Why would we take OpenCL scores? It’s basically abandoned on iOS/macOS. Im sure J Poole said you can compare compute scores even with different apis.
 

dada_dave

Elite Member
Posts
2,363
Reaction score
2,381
Why would we take OpenCL scores? It’s basically abandoned on iOS/macOS. Im sure J Poole said you can compare compute scores even with different apis.
He may say that but you can’t. And yes I agree that OpenCL is not ideal but it’s the best comparator I’ve got between Metal focused Apple GPUs and Vulkan focused Androids. But you can see on devices that have both Vulkan and OpenCL that the Vulkan GB6 score are very clearly lower - like 1.6 fold lower. Except for Adreno where the OpenCL scores are trash tier and clearly poorly optimized. Basically I don’t believe any of the comparisons here, not even mine.
 

Jimmyjames

Site Champ
Posts
822
Reaction score
929
He may say that but you can’t. And yes I agree that OpenCL is not ideal but it’s the best comparator I’ve got between Metal focused Apple GPUs and Vulkan focused Androids. But you can see on devices that have both Vulkan and OpenCL that the Vulkan GB6 score are very clearly lower - like 1.6 fold lower. Except for Adreno where the OpenCL scores are trash tier and clearly poorly optimized. Basically I don’t believe any of the comparisons here, not even mine.
Hmmm to be honest, if J Poole says it, I tend to believe it without strong evidence to the contrary, given he knows more about it than any of us.
 

dada_dave

Elite Member
Posts
2,363
Reaction score
2,381
Hmmm to be honest, if J Poole says it, I tend to believe it without strong evidence to the contrary, given he knows more about it than any of us.

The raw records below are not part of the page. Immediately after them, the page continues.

VTa (Cmmm) | OFR2 | DOS near E<sub>F</sub> (about ±0.2 eV): 1.682 states/eV per atom | mean Fermi speed: 3.936 10⁵ m/s | Drude ħω_p (rms average over x, y and z): 7.640 eV | directionally averaged resistivity–mean free path product: 4.051 10⁻¹⁶ Ω m²
Ca2Zn3La (P4/mmm) | r²SCAN | c-axis resistivity–mean free path product: 21.38 10⁻¹⁶ Ω m²
Ge<sub>3</sub>P<sub>4</sub> (P-43m) | r2SCAN+D3(BJ) | calculated band gap: 0.4 eV
NaYLuF<sub>7</sub> (Amm2) | HSE12 | calculated band gap: 8.7 eV
AgIn<sub>3</sub>Sb<sub>2</sub>Te<sub>2</sub> (P-4m2) | optB88-vdW | bulk modulus B: 36 GPa
Mg<sub>3</sub>Pd<sub>2</sub>PtGa<sub>3</sub> (P-62m) | GGA-PBEsol (remark: without LO-TO splitting) | highest optical phonon frequency at Γ: 268 cm⁻¹
Ba<sub>2</sub>MgTe<sub>2</sub>I<sub>2</sub> (I4/mmm) | GGA-PBEsol | E<sub>form</sub>: -1.5 eV atom⁻¹
Ta<sub>2</sub>RuAl<sub>3</sub> (R-3m) | LAK | atomic volume: 16 A^3/atom
fergusonite LuNbO<sub>4</sub> (C2/c), +2.4% uniaxial deformation along [100], cell otherwise fixed | DD-r2SCANH | calculated band gap: 6.1 eV
Pt<sub>3</sub>S<sub>4</sub>O<sub>2</sub> (R3) | TASK | orientationally averaged effective hole mass (harmonic average): 0.962 m_e
ZnNiSb (F-43m) | GGA-PBEsol | DOS near E<sub>F</sub> (about ±0.2 eV): 0.372 states/eV per atom | mean Fermi speed: 8.575 10⁵ m/s | Drude ħω_p (rms average over x, y and z): 6.718 eV | directionally averaged resistivity–mean free path product: 9.778 10⁻¹⁶ Ω m²
double perovskite Ba2ScTaO6 (Fm-3m) | r2SCAN+D3(BJ)-ATM | static dielectric constant ε<sub>0</sub>: 36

Q: What does r²SCAN+D3(BJ) give for La2Si2O7 (space group P21)?
A: The heat of formation is -3.35 eV/atom.

Task: estimate the WC result for trigonal InAlPSb (space group P3m1, trigonal).
Answer: heat of formation -0.19 eV/atom

Task: estimate the r²SCAN+rVV10 result for HfTiTe4 (space group P2/m) (remark: doubtful: it includes the strain energy of another functional's geometry).
Answer: heat of formation -0.89 eV/atom

Task: estimate the HSE06 result for rhombohedral CdPb2Br6 (space group R-3m, rhombohedral) (remark: doubtful: it includes the strain energy of another functional's geometry).
Answer: heat of formation -1.02 eV/atom

Q: What does PET-OMat-S (machine-learned potential) give for In2GaP3 (space group Immm)?
A: The heat of formation is 0.03 eV/atom.

Task: estimate the AM05 result for monoclinic Cu2ZnSiSSe3 (space group Cm, monoclinic) (ordered, space group Cm, 50% unlike pairs) (remark: doubtful: it includes the strain energy of another functional's geometry).
Answer: heat of formation -0.33 eV/atom

Task: estimate the LDA result for CdI2-type nickel(IV) oxide (remark: doubtful: it includes the strain energy of another functional's geometry).
Answer: heat of formation -0.98 eV/atom

Task: estimate the HSE06 result for rhombohedral V2Mn3CoGe2 (space group R3m, rhombohedral) (remark: doubtful: it includes the strain energy of another functional's geometry).
Answer: heat of formation 0.23 eV/atom

Task: estimate the MACE-MPA-0 (machine-learned potential) result for tetragonal Pd2NiSiGe2 (space group P-4m2, tetragonal).
Answer: heat of formation -0.29 eV/atom

Q: What does SCAN give for PtCo3Al4 (space group P4/mmm) (remark: doubtful: it includes the strain energy of another functional's geometry)?
A: The heat of formation is -0.80 eV/atom.

Task: estimate the r²SCAN+rVV10 result for LaYNi4Si4 (space group Cmmm).
Answer: heat of formation -0.83 eV/atom

Q: What does PBEsol give for trigonal Ni2Au3CuSn6 (space group P-31m, trigonal)?
A: The heat of formation is -0.24 eV/atom.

| Compound | Space group | Case | Theory | Result |
|---|---|---|---|---|
| CdBiS₂Br | C2/m, monoclinic | (010)-oriented surface, 4.0 Å slab | r²SCAN | ⟨d_NN⟩ 2.580 Å; geometric slab thickness excluding atomic radii 3.106 Å; smallest interatomic separation 2.541 Å |
| Ga₂TeSe | - | atomically thin sheet | PBE | a-axis length 3.981 Å; thickness t measured between outermost atomic centres 4.920 Å |
| LaPd₂Ge₂ (lanthanum palladium germanide) | I4/mmm, tetragonal | (100)-oriented surface, 4.3 Å slab | r²SCAN | E_vac − E_F 4.06 eV |
| In3Ga2Al3N8 | P3m1 | neutral Ga-on-In antisite (site 1 of 3), 48-atom cell, from the pure elements | PBE | defect formation enthalpy ΔH_f -1.58 eV |
| InAlN₂ (indium aluminum nitride) | Cm, monoclinic | (010)-oriented surface, 5.0 Å slab | r²SCAN | EA 4.24 eV |
| In₂Ga₃P₅ (indium gallium phosphide) | Cm, monoclinic | - | PET-MAD-S 1.6 (machine-learned potential) | Debye temperature from elastic constants 361.3 K |
| HfPtS₂Se₂ | Pm, monoclinic | neutral point defect S_Pt, cell size N_atoms = 24 | mBJ | calculated maximum bandgap in the neighbourhood of the Fermi energy 1.045 eV; calculated energy gap between occupied and unoccupied states 1.045 eV |
| InScO₃ (indium scandium oxide) | C2/m, monoclinic | (100)-oriented surface, 11.5 Å slab | PBEsol | EA 4.16 eV |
ordered Ga0.375Al0.625As [Cm, #8], neutral arsenic monovacancy (VAs) (site 6 of 6), 32-atom cell, from the pure elements
functional: PBEsol
defect formation energy: 3.7 eV

RbLaSiC4N8 [I-4]
functional: r²SCAN
a-axis lattice constant: 8.520 Å
length of lattice vector c: 6.865 Å

TiIrGe [Pnma, #62]
functional: HSE06
density of states within about 0.4 eV of the Fermi energy: 0.521 states/eV per atom

ordered ZnSiAs1.5P0.5 [C2, #5]
functional: PBEsol
cell volume per atom: 21 Å^3/atom

CaF2-type nickel disilicide, bismuth substitutional on nickel (BiNi), 1 in 16
functional: SevenNet-0 (machine-learned potential)
energy of substitution: 4.4 eV

Ni5As [C2/m, #12]
functional: r2SCAN+rVV10
cell volume per atom: 11 Å^3/atom

Sr2Au(001) [Pnnm, #58], 9.0 Å film
functional: HSE06
density of states within about 0.2 eV of the Fermi energy: 0.586 states/eV per atom

ScAuSn [P63mc], (10-10) surface, 15.7 Å film
functional: HSE06
theoretical E_gap: 0.0 eV

Hf2Rh6C [Fm-3m], neutral C vacancy, 36-atom cell
functional: r²SCAN
average outward displacement of the defect's nearest neighbors: -0.032 Å
maximum host-atom displacement: 0.077 Å

ordered Sc0.5Al0.5N [P4mm, #99], neutral aluminum antisite on the scandium site (AlSc) (site 1 of 3), 48-atom cell
functional: HSE06
theoretical widest band gap in the vicinity of the Fermi level: 1.380 eV
theoretical energy separation between the highest filled and lowest empty states: 1.380 eV

NiAs-type aluminum phosphide [P63/mmc, #194], neutral phosphorus self-interstitial (P_i), 48-atom cell, P-rich
functional: HSE06
remark: doubtful: it includes the strain energy of another functional's geometry
defect formation energy: 2.4 eV

BaHfSe3 [Cmcm, #63]
functional: HSE06
theoretical minimum direct band gap: 1.204 eV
Calculated properties

## the transition state for diffusion of H into the Si-terminated CoSi2(111) surface, 2.0 H atoms/nm², between its most stable site up to 2.58 Å deep and that 2.58 to 5.16 Å deep
rev-vdW-DF2 results
H vibrational frequency (lower of two transverse modes, frozen lattice): 306 cm⁻¹
upper transverse-mode frequency of hydrogen in the rigid-lattice approximation: 1753 cm⁻¹

## subsurface hydrogen occupying an interstitial position in Cu(100), 1.7 H atoms/nm², lowest-energy site 2.15–4.3 Å below the surface
rev-vdW-DF2 results
wavenumber ν̃ of the lowest of three localised hydrogen vibrations in a static lattice: 675 cm⁻¹
wavenumber ν̃ of the second highest of three localised hydrogen vibrations in a static lattice: 706 cm⁻¹
vibrational wavenumber of H in the frozen host (highest of its three modes): 710 cm⁻¹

Calculated properties

vdW-DF2 gives ReTaSi₄ (space group No. 12) (remark: doubtful: it includes the strain energy of another functional's geometry) a formation enthalpy of 0.05 eV atom⁻¹.

LDA gives a sheet of Sb4SeSTe4 (space group Pm) (1 layer) a formation enthalpy of -0.10 eV atom⁻¹.

r2SCAN+D4 gives SrSi2 (space group P4332) a formation enthalpy of -0.43 eV atom⁻¹. In the lab, SrSi2 (I41/amd) shows a formation enthalpy of -120.9 kJ/mol, or -0.4177 eV/atom (298 K, Knudsen effusion mass spectrometry and weight loss).

r²SCAN predicts that TiTaNbHf₂C₅ (space group No. 44) has a formation enthalpy of -1.00 eV atom⁻¹.

PET-MAD-S 1.6 (machine-learned potential) predicts that Ru₃AlSc₂ (space group No. 164) has a formation enthalpy of -0.60 eV atom⁻¹.

PBEsol gives Cd₄Zn₄S₄Se₃Te (space group No. 6) (remark: doubtful: it includes the strain energy of another functional's geometry) a formation enthalpy of -0.58 eV atom⁻¹.

PBE predicts that Ga₄In₃AlAs₈ (space group No. 156) has a formation enthalpy of -0.29 eV atom⁻¹.

PBEsol predicts that Sn₂Zn₄SiGeO₁₂ (space group No. 146) (remark: doubtful: it includes the strain energy of another functional's geometry) has a formation enthalpy of -1.76 eV atom⁻¹.

r²SCAN gives Sr₄Te₃S (space group No. 221) a formation enthalpy of -2.08 eV atom⁻¹.

SevenNet-0 (machine-learned potential) gives SnGeO4 (space group P21/c) a formation enthalpy of -1.51 eV atom⁻¹.

r²SCAN gives InScGeSiO₇ (space group No. 1) (remark: doubtful: it includes the strain energy of another functional's geometry) a formation enthalpy of -2.65 eV atom⁻¹.

PBE predicts that PtSnS₄ (space group No. 10) (remark: doubtful: it includes the strain energy of another functional's geometry) has a formation enthalpy of -0.37 eV atom⁻¹.

LDA predicts that YSc3In2N6 (space group C2/m) (remark: doubtful: it includes the strain energy of another functional's geometry) has a formation enthalpy of -1.44 eV atom⁻¹.

SevenNet-0 (machine-learned potential) gives B11 AgTi a formation enthalpy of -0.11 eV atom⁻¹. Experiment gives AgTi (P4/nmm) a formation enthalpy of -0.01658 eV/atom (powder, direct synthesis calorimetry).

PBEsol predicts that reidite (ZrSiO4) (space group I41/a) has a formation enthalpy of -3.17 eV atom⁻¹. When ZrSiO4 (zircon, I41/amd) is measured, the formation enthalpy is -2035.5 kJ/mol, or -3.5161 eV/atom (298 K, drop solution calorimetry).

WC predicts that rutile WO2 (space group P42/mnm) (remark: doubtful: it includes the strain energy of another functional's geometry) has a formation enthalpy of -1.92 eV atom⁻¹. As measured, WO2 (P21/c) has a formation enthalpy of -589.6 kJ/mol (298 K, Kubaschewski thermochemical tables).

PET-OMAD-S+D3(BJ) (machine-learned potential) predicts that AgAlSSe (space group Cc) has a formation enthalpy of -0.64 eV atom⁻¹.

PBEsol predicts that Sc4Y2AlGaN8 (space group Fmmm) has a formation enthalpy of -1.61 eV atom⁻¹.

r2SCAN+SOC gives Na2Au (space group I4/mcm) (remark: doubtful: it includes the strain energy of another functional's geometry) a formation enthalpy of -0.27 eV atom⁻¹.

PBE predicts that CaHF (space group No. 216) has a formation enthalpy of -2.23 eV atom⁻¹.

RPBE predicts that Zn₂CdO₃ (space group No. 8) has a formation enthalpy of -1.26 eV atom⁻¹.

PET-MAD-S 1.6 (machine-learned potential) predicts that W₂Ta₂CN₃ (space group No. 42) has a formation enthalpy of -0.74 eV atom⁻¹.

PBE gives LiSrSbS3 (space group P21/c) a formation enthalpy of -1.19 eV atom⁻¹.

PBE predicts that MgZnO2 (space group R3m) has a formation enthalpy of -2.04 eV atom⁻¹.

MgCd2Zn3O6 in Pmmm | MACE-MPA-0 (machine-learned potential) (remark: doubtful: the cell and its end members may not have kept one structure) | ΔE_mix vs. Pmmm MgZnO₂ and Pmmm CdZnO₂: 51.93 meV atom⁻¹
{"compound": "MnFe4Pt4Ni", "space_group": "P4mm, #99", "method": "PET-OMat-S (machine-learned potential)", "lowest optical phonon at the zone centre (negative if imaginary) [cm⁻¹]": 43.98}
{"formula": "La2Sb", "sg": "P4/nmm", "case": "neutral Sb vacancy, 24-atom cell", "xc": "r²SCAN", "average DOS within approximately ±0.4 eV of the Fermi level [states/eV per atom]": 1.189}
{"formula": "GaSnTe", "sg": "R-3m", "case": "sheet, 1 layer", "xc": "r2SCAN+rVV10", "remark": "doubtful: it includes the strain energy of another functional's geometry", "heat of formation [eV per atom]": -0.16}
{"formula": "monoclinic CoPtNi₃Al₃", "sg": "Pm, monoclinic", "case": "neutral missing aluminum atom (VAl) (site 2 of 3), 24-atom cell, μ_i = μ_i(pure element)", "xc": "PET-OMat-S (machine-learned potential)", "E_form [eV]": 2.85}
{"formula": "orthorhombic Sc₂TiRu₃Si₃(010) slab", "sg": "Amm2, orthorhombic", "case": "17.4-Å-thick slab", "xc": "r²SCAN", "mean nearest-neighbour (NN) spacing [Å]": 2.506, "vertical distance between the film's topmost and bottommost nuclei [Å]": 16.32, "shortest nearest-neighbor distance [Å]": 2.341}
{"formula": "orthorhombic LiSb₃O₄Cl₂", "sg": "Amm2, orthorhombic", "xc": "HSE", "length of lattice vector a [Å]": 5.282, "lattice parameter b [Å]": 5.291, "lattice parameter c [Å]": 11.82, "calculated density [g/cm3]": 5.096, "mean nearest-neighbour (NN) spacing [Å]": 2.313, "shortest nearest-neighbor distance [Å]": 2.063}
{"formula": "fergusonite lutetium orthoniobate(110) slab", "case": "4.7-Å-thick slab", "xc": "r2SCAN+D3(BJ)", "E_vac − E_VBM [eV]": 6.73}
{"formula": "monoclinic indium pyrosilicate (In₂Si₂O₇)", "sg": "C2/m, monoclinic", "case": "arsenic dopant on an oxygen site (AsO) (site 3 of 3), 1-in-28 replacement", "xc": "r²SCAN", "computed largest spacing between adjacent energy levels near the Fermi level [eV]": 1.251, "computed occupied-unoccupied gap [eV]": 1.251}
{"formula": "monoclinic V₂GeO₆(100) slab", "sg": "C2/m, monoclinic", "case": "6.9-Å-thick slab", "xc": "r²SCAN", "total magnetic moment per atom [Bohr magnetons per atom]": 0.22}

Calculated properties

PBE run on monoclinic YSc₂InN₄ (P2/m, #10), uniaxial strain ∥ [001]: +1% finished: m_e* = 0.29 mₑ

DFT results

compound & space group & case & method & remark & result \\
\hline
gaseous MoF2(NH2) & - & name: amidodifluoromolybdenum & binary-encounter-Bethe (BEB) theory on Hartree-Fock orbitals with an ωB97M-V threshold & not checked against measurements; Hartree-Fock's electronic state may differ from DFT's & Maxwellian electron-impact ionization rate coefficient at T$_e$ = 2 eV 1.6e-16 m³/s; Maxwellian electron-impact ionization rate coefficient at T$_e$ = 3 eV 1.3e-15 m³/s; Maxwellian electron-impact ionization rate coefficient at T$_e$ = 5 eV 8.5e-15 m³/s; Maxwellian electron-impact ionization rate coefficient at T$_e$ = 10 eV 4.8e-14 m³/s \\
gaseous RuH(CO)⁺ & - & triplet, cation of: carbonylhydridoruthenium & ωB97M-V//ωB97X-D3(BJ) & the singlet is spin-contaminated, so the true gap is probably about twice this & S–T gap E$_{singlet}$ − E$_{triplet}$ (without ZPVE) 0.28 eV \\
[LaF$_5$(OH)]3− in water & - & octahedral, singlet & B3LYP-D4/C-PCM with no outer waters & - & O–H distance for the bond involving the most positive hydrogen atom 0.964 angstrom; zero point energy E$_{ZP}$ 38.9 kJ mol⁻¹; CN of La 6 \\
4H-SiC (11$\bar{2}$0) surface with all dangling bonds capped by H & - & reaction SiH2(g) + H* → SiH3* (insertion in a surface bond) at a surface Si atom, 1.07 nm² cell & r2SCAN+rVV10 & not checked against measurements; a structure isn't fully relaxed & pre-reaction adsorption energy, negative when bound -1.06 eV; reaction energy relative to the separated reactants -2.64 eV \\
gaseous [Sc(NH2)3]2 & - & - & PBE0-D3(BJ) & - & dipole moment μ 0.04 D; orbital energy of the HOMO -6.54 eV; calculated HOMO/LUMO gap, ΔE$_H$-L 5.82 eV; zero point energy 386.9 kJ mol⁻¹; standard entropy S° at 298 K 533 J/(mol K); harmonic ν̃ of the most intense IR band 669 cm⁻¹ \\
wurtzite ZnO & P63mc & Pd on Zn's site, net spin 2 μB at charge 0 and 1 μB at charge -1 & HSE06 & - & ΔQ (0/-1) 4.50 amu^½ Å; maximum displacement of any atom between the q = 0 and q = -1 geometries 0.40 angstrom \\
a free-standing (010) film of 6 cation layers cut from monoclinic (P21/c) ZrO2 & - & with 3 H2O taken up on each face per 27 Å² cell & r2SCAN+rVV10 & not checked against measurements & surface stress along the 5.13 Å cell edge (tensile positive) -0.99 N/m; transverse surface stress (90° to the 5.13 Å cell axis, tensile > 0) -1.06 N/m; shear surface stress along the 5.13 Å cell edge (absolute value) 0.63 N/m \\
reaction Rh(C2H4)2(Cp)* + H* → Rh(C2H4)2* + CpH* on Rh(211) & - & - & harmonic transition-state theory on RPBE//rev-vdW-DF2 & only an estimate, as no saddle converged & log10(k$_f$/s⁻¹) at 200 °C, per site at unit coverages 5.3; log10(k$_f$/s⁻¹) at 300 °C, per site at unit coverages 6.7; log10(k$_f$/s⁻¹) at 400 °C, per site at unit coverages 7.8 \\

The neutral point defect C_{i} in TaMo7 (#123) (Ta-rich case, periodic cell with 32 atoms) was studied in DFT (r2SCAN), where its formation energy equals 1.17 eV.
The neutral point defect V_{Ni} (site 3 of 5) in Co3Ni5 (#25) (Co-rich case, periodic cell with 32 atoms) was studied in r²SCAN+rVV10 (remark: doubtful: it includes the strain energy of another functional's geometry), where its formation energy equals 1.68 eV.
## WMoS₂Se₂ in Pm, (001) plane strained biaxially by +3%
GFN1-xTB (tight binding) results
harmonic mean of the directional hole effective masses: 0.520 m0
strain energy: 18.77 meV per atom
average in-plane stress (σxx + σyy)/2 (tensile > 0): 5.295 GPa

## 8H-carborundum in P6₃mc
PBE+D3(BJ) results
harmonic mean of the directional hole effective masses: 0.630 m0
experiment: SiC (4H, P63mc): hole mass 1 m_e (density-of-states)

## ZrTi₃O₈ in C222, -1% strain applied along the [001] axis
GFN1-xTB (tight binding) results
remark: doubtful
harmonic mean of the directional hole effective masses: 3.684 m0

## Sr₂ZrHfO₆ in Amm2
DFT (PBEsol) results
remark: doubtful
harmonic mean of the directional hole effective masses: 1.314 m0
DFT results

We ran r2SCAN+rVV10 with HSE06 band edges on a film of InGaAs2(112) [zincblende (110)] on RbDyO2(0001) (remark: 4f levels left out) and found that its valence band lineup (InGaAs2 measured from RbDyO2) is -0.271 eV and its conduction band lineup (InGaAs2 measured from RbDyO2) is -4.75 eV.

Simulation summary

We ran DFT-HSE06 on a near-interfacial C_i defect in the SiO2-on-4H-SiC(11-20) structure (0.9 Å into the amorphous SiO2 from interface 1, bonded to 1 C + 2 Si at charge +2, bonded to 1 C + 2 Si at charge -2, Fermi level at the VBM of 4H-SiC, against graphite) (remark: one site in one model; its depth differs with its charge; not checked against measurements) and found that its formation energy, charge state +2 is 3.15 eV.

We ran PBE0-D3(BJ)//ωB97X-D3(BJ) on the gas-phase ion-pair formation e⁻ + ZrCl3(Me-amd) → ZrCl2(Me-amd)⁺ + Cl⁻ + e⁻ (Me-amd: N,N'-dimethylacetamidinato) (remark: not checked against measurements) and found that its thermodynamic threshold (T = 0 K) is 7.00 eV.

Simulation summary

r²SCAN predicts that LiGd3SiS7 in #173 has a Nv at 300 K of 6.8e+19 cm^-3, an energy offset ΔE to the next same-spin valence band of 0.00 eV and a ΔE to VB top of opposite spin of 0.02 eV.

r²SCAN gives KNbO(P2O7) in #14 a hole band mass in a direction inclined at 6° to [100] of 8.2 m₀, a m*h,b of 31 m₀ and a hole effective mass mh* at 6° from the (001) normal of 39 m₀.

r2SCAN+rVV10 predicts that Li2SrPbBr6 in #146 has an electron density-of-states effective mass of 0.89 m₀, an effective density of states in the conduction band at 300 K of 2.1e+19 cm^-3, an energy distance from the lowest conduction band to the next of 0.89 eV, an effective mass of a hole (m*h) of 2.2 m₀, a hole DOS mass mdh of 5.7 m₀ and a Nv at 300 K of 3.4e+20 cm^-3.

r²SCAN gives Sc6Zn5Ga in #65 a plasma frequency of 3.67 eV, a root mean square (RMS) electron velocity on the Fermi surface of 3.57 ×10⁵ m/s, an electrical resistivity times electron MFP of 14.5 ×10⁻¹⁶ Ω m², a lowest free-carrier plasma energy of 3.51 eV, a maximum plasma energy ħω_p of 3.77 eV and a best-axis ρλ of 13.6 ×10⁻¹⁶ Ω m².

r2SCAN+rVV10 gives C12H24N3O12Sm in R3 a number of 2p electrons per nitrogen atom in filled states of 3.7, a band center ε_2p − E_VBM of occupied N states of -4.73 eV, a number of 1s electrons per hydrogen atom in filled states of 0.6, a band center ε_1s − E_VBM of occupied H states of -5.12 eV, a number of 5d electrons per samarium atom in filled states of 1.1 and a band center ε_5d − E_VBM of occupied Sm states of -3.36 eV.

r²SCAN predicts that Ta6Nb5Al in #71 has a Ta-5d N(EF) per eV per Ta atom of 1.10, a Nb-4d N(EF) per eV per Nb atom of 0.96 and an Al-3p N(EF) per eV per Al atom of 0.34.

r²SCAN gives MnGe in P63/mmc a Mn atomic magnetic moment μ(Mn) of 3.32 Bohr magnetons and a Ge atomic magnetic moment μ(Ge) of -0.23 Bohr magnetons. Experimentally, MnGe (B20, P213) has an ordered moment of 1.81 μB (for Mn, neutron powder diffraction).

r²SCAN gives ordered Sr0.5Ca0.5AlSi in #164 a Re(ε) at 633 nm of 8.7 and an ε″(633 nm) of 4.7.

r²SCAN predicts that La5Ag in #123 has a Re(ε) at 633 nm of -7.7 and an ε″(633 nm) of 21.

r²SCAN predicts that ZrTiMnIr in #216 has a free-carrier plasma energy without interband screening of 2.97 eV, a lowest plasmon energy of 14.05 eV, a total solar absorptance of an opaque surface of 42 %, a visible transmittance T_vis at a film thickness of 10 nm of 10 % and an average interband ε₂ between 800 and 2500 nm of 25.

r²SCAN predicts that Ga2Al4O9 in #165 has a m* of holes parallel to the (001) plane of 3.1 m₀ and a c-axis hole mass mh,c of 2.9 m₀.

r²SCAN gives Sr3Ir2In2 in Pbcm a cell volume per atom of 27.3 A^3/atom.

r²SCAN gives Y2PtSi in #38 a spectral width of the hyperbolic regime of 0.03 eV and an average interband ε₂ between 800 and 2500 nm of 30.

r²SCAN predicts that CaLaPtZn in #38 has a product of resistivity and electron mean free path along the least favourable axis of 25.4 ×10⁻¹⁶ Ω m².

r²SCAN gives Li2EuSiO4 in P3121 a Pugh ratio (K/G) of 1.60, a vl of 6.14 km/s, a transverse wave speed cT of 3.58 km/s, an average speed of sound of 3.97 km/s, a θ_Debye of 528 K and an amorphous limit of the lattice thermal conductivity of 1.5 W/(m·K).

r²SCAN gives La2Ir4GaSi3 in #115 a number of 4s electrons per gallium atom in filled states of 1.1, an occupied Ga 4s band center relative to the Fermi level of -7.12 eV, a number of 4p electrons per gallium atom in filled states of 2.1, an occupied Ga 4p band center relative to the Fermi level of -4.03 eV, a number of 3p electrons per silicon atom in filled states of 2.7 and an occupied Si 3p band center relative to the Fermi level of -4.09 eV.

So I should stress that for Nvidia the relationship goes one way, for Amd the other, for Adreno who knows?

But bottom line you see different GPUs in different spots with different scores. Occasionally you’ll get something like the RTX 3080 scoring the same in both but most of them the same GPU is scoring differently. And if they score the same, a GPU they beat handily on one list, can beat them handily in the other.

Interesting he got rid of CUDA in the latest iteration.
 

Jimmyjames

Site Champ
Posts
822
Reaction score
929


So I should stress that for Nvidia the relationship goes one way, for Amd the other, for Adreno who knows?

But bottom line you see different GPUs in different spots with different scores. Occasionally you’ll get something like the RTX 3080 scoring the same in both but most of them the same GPU is scoring differently. And if they score the same, a GPU they beat handily on one list, can beat them handily in the other.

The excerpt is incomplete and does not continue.